_PROBLEM_
Copy out each line of the entries where the word "size" is present.

_SUPPLIED RECORDS_
++++++
{"compound": "Mo₃WSeTe₇", "space_group": "P3m1, no. 156", "system": "As replacing Te (site 5 of 7), on 1 of 28 sublattice sites", "method": "PBE", "remark": "doubtful: the moment doesn't fit the electron count, so bands are partly filled on this k-mesh", "net magnetic moment of the simulation cell (spin only) [μ_B]": 0.625, "largest atomic spin magnetic moment [μ_B]": 0.143}
{"compound": "(010) NbTiZrN₃ surface", "space_group": "Imm2, no. 44", "system": "thickness t = 4.4 Å", "method": "PBE", "electronic DOS in a window of about ±0.2 eV centered on the Fermi energy [states/eV per atom]": 0.510}
{"compound": "ferroelectric LiNbO3", "space_group": "R3c", "method": "PBE", "volume per atom [Å³ per atom]": 11, "expt.": "volume = 10.62 Å³/atom (293 K, diffraction)"}
{"compound": "Mg₇Li", "space_group": "P-6m2, no. 187", "system": "neutral Mg-on-Li antisite, (0001) biaxial strain ε = +0.5%, 48-atom cell, Li-rich limit", "method": "PET-OMat-S (machine-learned potential)", "formation energy E_f [eV]": 0.1}
{"compound": "BiSbS3", "space_group": "Cm", "system": "sheet, 2 layers", "method": "HSE06+D3(BJ)", "calculated bandgap energy [eV]": 1.1}
{"compound": "B20 CoSi", "system": "neutral vacancy on the Co sublattice, supercell size: 32 atoms", "method": "PBEsol", "average nearest-neighbor outward relaxation at the defect site [Å]": -0.032, "maximum change in position of a host atom [Å]": 0.087}
{"compound": "Pd", "space_group": "I4/mmm, no. 139", "system": "neutral interstitial B, in-plane strain: +1% biaxial, plane: (001), cell size: 27 atoms, μi = μi(pure element)", "method": "r2SCAN", "formation energy E_f [eV]": -1.2}
{"compound": "(100) SnCa₂O₄ surface", "space_group": "Pbam, no. 55", "system": "thickness t = 8.6 Å", "method": "HSE06@PBE", "ionisation energy [eV]": 6.9}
++++++
_RESPONSE_
{"compound": "B20 CoSi", "system": "neutral vacancy on the Co sublattice, supercell size: 32 atoms", "method": "PBEsol", "average nearest-neighbor outward relaxation at the defect site [Å]": -0.032, "maximum change in position of a host atom [Å]": 0.087}
{"compound": "Pd", "space_group": "I4/mmm, no. 139", "system": "neutral interstitial B, in-plane strain: +1% biaxial, plane: (001), cell size: 27 atoms, μi = μi(pure element)", "method": "r2SCAN", "formation energy E_f [eV]": -1.2}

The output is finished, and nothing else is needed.